2006-12-21 Thread Valdosta Webmaster
One of the main reasons for going to XHTML way back in 1999 when it came out
was separating the content of the page from the style. The "extra" code for
the style that was in HTML 4.0 was making the pages hard to universally
update. It wasn't too bad if you had a site with 25 pages, but if you had
several hundred or more it was difficult and mind numbingly boring to find
them all. Now, it is simple - "You want the font changed to this color blue
and the background of the pages in white? No problem."

 

Clients like to change things, that is the reason for a designer to think
modularly and XHTML and CSS help greatly in that effort.

 

Trying to convince a client why they should design or redesign their site to
take advantage of the standards is part of the education process for our
clients. 

 

Usually I ask my clients if they would like to get everyone possible to view
their site. "Of Course I want everyone to see what I have" is the obvious
answer. Then I explain that if you code the page in such a way that it works
with only one browser, you are leaving some people out of your business.
Keeping with the standards allows everyone to see what you have to offer.
Whether they have a pc running Internet Explorer, a PDA running Opera, a Mac
running Safari or a Linux box running Firefox they all see what you want
them to see, and everyone is invited into your store. Seeing that you are
accessible to everyone, you are also following the rules for other things,
such as 508 rules.
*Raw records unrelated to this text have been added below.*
Q: What does r²SCAN give for NbCoRuIn (space group F-43m, #216)?
A: The N(E_F) is 0.42 per eV per atom.

Q: What does r²SCAN give for Ti6In2H (space group Fm-3m, #225)?
A: The H 1s orbital occupancy per atom is 1.2 and the hydrogen 1s band centre (filled states only, Fermi level at zero) is -6.71 eV.

Q: What does r2SCAN+rVV10 give for Sr2U3S8 (space group C2/m, #12)?
A: The d_NN(U–S) is 2.65 Å and the d_NN(Sr–S) is 2.96 Å.

Q: What does r²SCAN give for Ca2Ni6P5 (space group I4/mmm, #139) (remark: metallic, and in good metals electrons carry most of the heat)?
A: The electronic contribution to the thermal conductivity at 300 K (Wiedemann–Franz law) is 30 W m-1 K-1, the B/G is 1.76, the longitudinal wave velocity is 6.61 km s⁻¹, the speed of sound (transverse waves) is 3.75 km s⁻¹, the average sound velocity is 4.17 km s⁻¹, the θ_D is 522 K and the minimum lattice thermal conductivity κ_min is 1.4 W m-1 K-1.

Task: estimate the r2SCAN+U result for RaNi3V2O8(OH)2 (space group R-3m, #166).
Answer: calculated E_g^dir 2.81 eV and calculated band gap with SOC 2.79 eV

Task: estimate the r2SCAN+U result for Sr2La6Cu7FeO20 (space group Pm, #6).
Answer: B/G 2.28, longitudinal wave velocity 5.88 km s⁻¹, speed of sound (transverse waves) 3.09 km s⁻¹, average sound velocity 3.46 km s⁻¹, θ_D 444 K and minimum lattice thermal conductivity κ_min 1.2 W m-1 K-1

Q: What does r²SCAN give for SrTaSbO6 (space group P-31c, #163)?
A: The hole effective mass in the ab plane is 7.0 m_e and the hole effective mass along the c axis is 6.9 m_e.

Q: What does r2SCAN+U give for CaNi2TeO6 (space group R3, #146)?
A: The stiffness matrix element C11 is 257 GPa, the stiffness matrix element C12 is 125 GPa, the stiffness matrix element C13 is 96.8 GPa, the stiffness matrix element C33 is 236 GPa, the stiffness matrix element C44 is 74.5 GPa and the stiffness matrix element C14 is -2.3 GPa.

And there are many reward to this: Everyone is happy.
Your customers are because they can see your pages with anything they are
using, the search engines are because they can index your pages faster, and
you can make changes faster because your designer can find things easier.
Everyone wins!

 

Yes, you may get some that don't care about valid code, but if you couch
your argument by asking if they want everyone to see their pages the same
way it be easier for you to do the right thing code wise and help them too.

 

Alan Dunbar

 

  _  

From: listdad@webstandardsgroup.org [mailto:[EMAIL PROTECTED]
On Behalf Of [EMAIL PROTECTED]
Sent: Wednesday, December 20, 2006 4:05 PM
To: wsg@webstandardsgroup.org
Subject: [WSG] Tissue (valid code) vs shirt sleeves (wysiwyg editors and
those who use them and also refuse to use tissues)

 

hmmm, sorry if off topic and uncouth. I've a rather simple question or
two if  you please.

 

1. On a scale of 1-10, how important is W3C validation?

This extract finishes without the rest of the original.